Asian Stocks Follow Wall Street Lower Before U.S. Fed Release

BEIJING (AP) —
People stand by an electronic stock board of a securities firm in Tokyo, Wednesday. (AP Photo/Koji Sasahara)

Asian stock markets followed Wall Street lower Wednesday as investors looked ahead to a speech by the Federal Reserve chairman for signs of possible plans for more U.S. interest rate cuts.

Benchmarks in Tokyo, Shanghai and Australia declined while South Korea was little changed.

U.S. stocks fell Tuesday after another slide in bond yields and a mixed batch of corporate earnings. Financial sector stocks led the declines.

Investors looked ahead to the Fed’s release Wednesday of notes from its policymaking meeting last month and a speech Friday by chairman Jerome Powell.

Markets have “entered a holding pattern” ahead of Powell’s speech at an annual gathering in Jackson Hole, Wyoming, said Jeffrey Halley of Oanda in a report.

Investors expect Powell to signal the Fed “is about to embark on a reinvigorated wave of easing,” said Halley. However, he said U.S. data “simply does not support the need for an aggressive easing cycle.”

The Shanghai Composite Index lost 0.5 points to 2,880.52 and Tokyo’s Nikkei 225 shed 0.4% to 20,603.43. Hong Kong’s Hang Seng inched up 0.1% to 26,260.52.

Seoul’s Kospi gained 0.5 points to 1,961.02 while Sydney’s S&P-ASX 200 fell 1.1% to 6,473.00. India’s Sensex gained 10 points to 37,338.00.

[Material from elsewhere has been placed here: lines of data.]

Relaxed crystal structures

HfOS (I4/m), relaxed in r2SCAN+rVV10:
{"group": "I4/m", "cell": {"a": 11.126, "c": 3.433}, "sites": [["Hf", "8h", 0.3557, 0.1505, 0], ["S", "8h", 0.1299, 0.1794, 0], ["O", "8h", 0.5448, 0.1423, 0]]}

Hf3OS5 (Cm), relaxed in r2SCAN+rVV10:
{"group": "Cm", "cell": {"a": 18.412, "b": 3.552, "c": 5.892, "beta": 92.28}, "sites": [["Hf", "2a", 0, 0, 0], ["Hf", "2a", 0.1558, 0.5, -0.015], ["Hf", "2a", 0.3288, 0, -0.0024], ["O", "2a", 0.0523, 0.5, 0.1177], ["S", "2a", 0.103, 0, 0.7215], ["S", "2a", 0.214, 0, 0.237], ["S", "2a", 0.3915, 0.5, 0.2474], ["S", "2a", 0.2701, 0.5, 0.7505], ["S", "2a", 0.4354, 0, 0.7481]]}

Zr3OS5 (Cm), relaxed in r2SCAN+rVV10:
{"group": "Cm", "cell": {"a": 18.64, "b": 3.594, "c": 5.857, "beta": 92.45}, "sites": [["Zr", "2a", 0, 0, 0], ["Zr", "2a", 0.1553, 0.5, -0.0225], ["Zr", "2a", 0.3284, 0, -0.0094], ["O", "2a", 0.0523, 0.5, 0.1129], ["S", "2a", 0.1017, 0, 0.7121], ["S", "2a", 0.2137, 0, 0.2313], ["S", "2a", 0.3908, 0.5, 0.2441], ["S", "2a", 0.2694, 0.5, 0.7408], ["S", "2a", 0.4353, 0, 0.7427]]}

Sb2OS2 (Pnma), relaxed in r2SCAN+rVV10:
{"group": "Pnma", "cell": {"a": 11.04, "b": 4.057, "c": 9.989}, "sites": [["Sb", "4c", 0.4444, 0.25, 0.1198], ["Sb", "4c", 0.6306, 0.75, 0.4167], ["O", "4c", 0.4861, 0.75, 0.0678], ["S", "4c", 0.6427, 0.25, 0.234], ["S", "4c", 0.4109, 0.75, 0.3927]]}

Hf3O2S4 (C2/m), relaxed in r2SCAN+rVV10:
{"group": "C2/m", "cell": {"a": 17.969, "b": 3.686, "c": 6.025, "beta": 121.42}, "sites": [["Hf", "2a", 0, 0, 0], ["Hf", "4i", 0.2085, 0.5, 0.1463], ["O", "4i", 0.2085, 0, 1.0034], ["S", "4i", 0.0457, 0.5, 0.8082], ["S", "4i", 0.1561, 0, 0.3893]]}

Hf3O2S4 (Pnnm), relaxed in r2SCAN+rVV10:
{"group": "Pnnm", "cell": {"a": 16.035, "b": 5.564, "c": 3.575}, "sites": [["Hf", "2a", 0, 0, 0], ["Hf", "4g", 0.2057, 0.0624, 0.5], ["O", "4g", 0.2216, 0.2499, 0], ["S", "4g", 0.0614, 0.2643, 0.5], ["S", "4g", 0.1367, 0.7704, 0]]}

Hf2OS3 (Pnma), relaxed in r2SCAN+rVV10:
{"group": "Pnma", "cell": {"a": 22.27, "b": 3.593, "c": 5.608}, "sites": [["Hf", "4c", 0.071, 0.25, 0.0111], ["Hf", "4c", 0.2193, 0.75, 0.0658], ["O", "4c", 0.2299, 0.25, 0.2521], ["S", "4c", 0.1156, 0.75, 0.2703], ["S", "4c", 0.1689, 0.25, 0.7765], ["S", "4c", 0.0251, 0.75, 0.7494]]}

Hf2OS3 (P21/m), relaxed in r2SCAN+rVV10:
{"group": "P2_1/m", "cell": {"a": 10.851, "b": 3.685, "c": 6.013, "beta": 95.7}, "sites": [["Hf", "2e", 0.1448, 0.25, 0.0624], ["Hf", "2e", 0.4423, 0.75, 0.2773], ["O", "2e", 0.4435, 0.25, 0.4185], ["S", "2e", 0.2131, 0.75, 0.336], ["S", "2e", 0.3641, 0.25, 0.9384], ["S", "2e", 0.0663, 0.75, 0.7924]]}

Zr2OS3 (P21/m), relaxed in r2SCAN+rVV10:
{"group": "P2_1/m", "cell": {"a": 10.975, "b": 3.708, "c": 6.038, "beta": 95.28}, "sites": [["Zr", "2e", 0.1451, 0.25, 0.0619], ["Zr", "2e", 0.4407, 0.75, 0.2793], ["O", "2e", 0.4407, 0.25, 0.4226], ["S", "2e", 0.2117, 0.75, 0.3372], ["S", "2e", 0.365, 0.25, 0.9407], ["S", "2e", 0.0664, 0.75, 0.7919]]}

Zr5O2S8 (C2/m), relaxed in r2SCAN+rVV10:
{"group": "C2/m", "cell": {"a": 28.344, "b": 3.7, "c": 6, "beta": 93.68}, "sites": [["Zr", "2a", 0, 0, 0], ["Zr", "4i", 0.1124, 0.5, 0.0828], ["Zr", "4i", 0.227, 0, 0.2812], ["O", "4i", 0.227, 0.5, 0.4256], ["S", "4i", 0.1388, 0, 0.3551], ["S", "4i", 0.1973, 0.5, 0.9456], ["S", "4i", 0.0796, 0, 0.8188], ["S", "4i", 0.0329, 0.5, 0.2626]]}

Hf3OS5 (P21/m), relaxed in r2SCAN+rVV10:
{"group": "P2_1/m", "cell": {"a": 17.156, "b": 3.666, "c": 5.966, "beta": 93.07}, "sites": [["Hf", "2e", 0.0916, 0.25, 0.0241], ["Hf", "2e", 0.2749, 0.75, 0.0947], ["Hf", "2e", 0.4633, 0.25, 0.2806], ["O", "2e", 0.4637, 0.75, 0.4243], ["S", "2e", 0.3193, 0.25, 0.3634], ["S", "2e", 0.4132, 0.75, 0.9474], ["S", "2e", 0.2205, 0.25, 0.8334], ["S", "2e", 0.1462, 0.75, 0.2833], ["S", "2e", 0.0343, 0.75, 0.7684]]}

Hf5O2S8 (C2/m), relaxed in r2SCAN+rVV10:
{"group": "C2/m", "cell": {"a": 28, "b": 3.674, "c": 5.985, "beta": 93.94}, "sites": [["Hf", "2a", 0, 0, 0], ["Hf", "4i", 0.1123, 0.5, 0.0845], ["Hf", "4i", 0.2276, 0, 0.2795], ["O", "4i", 0.228, 0.5, 0.422], ["S", "4i", 0.1393, 0, 0.3547], ["S", "4i", 0.197, 0.5, 0.9445], ["S", "4i", 0.0797, 0, 0.8207], ["S", "4i", 0.0327, 0.5, 0.2622]]}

Taiwan, New Zealand and Southeast Asian markets retreated.

On Wall Street, the benchmark S&P 500 index snapped a three-day winning streak Tuesday and fell 0.8% to 2,900.51. The Dow Jones Industrial Average slid 0.7% to 25,962.44. The Nasdaq composite dropped 0.7% to 7,948.56.

The U.S. market has been volatile this month as investors try to parse conflicting signals on the U.S. economy and determine whether a recession is on the horizon. A key concern is that the U.S.-Chinese tariff war will weigh on global economic growth.

Some chipmakers rose on Monday’s news the Trump administration delayed enforcement of export curbs on U.S. technology sales to Chinese telecom equipment maker Huawei Technologies Ltd. Qualcomm added 1.6%.

Last week, many stock indexes around the world hit their lowest points of the year before rallying. Analysts say the concerns that drove that sell-off could resurface at any time.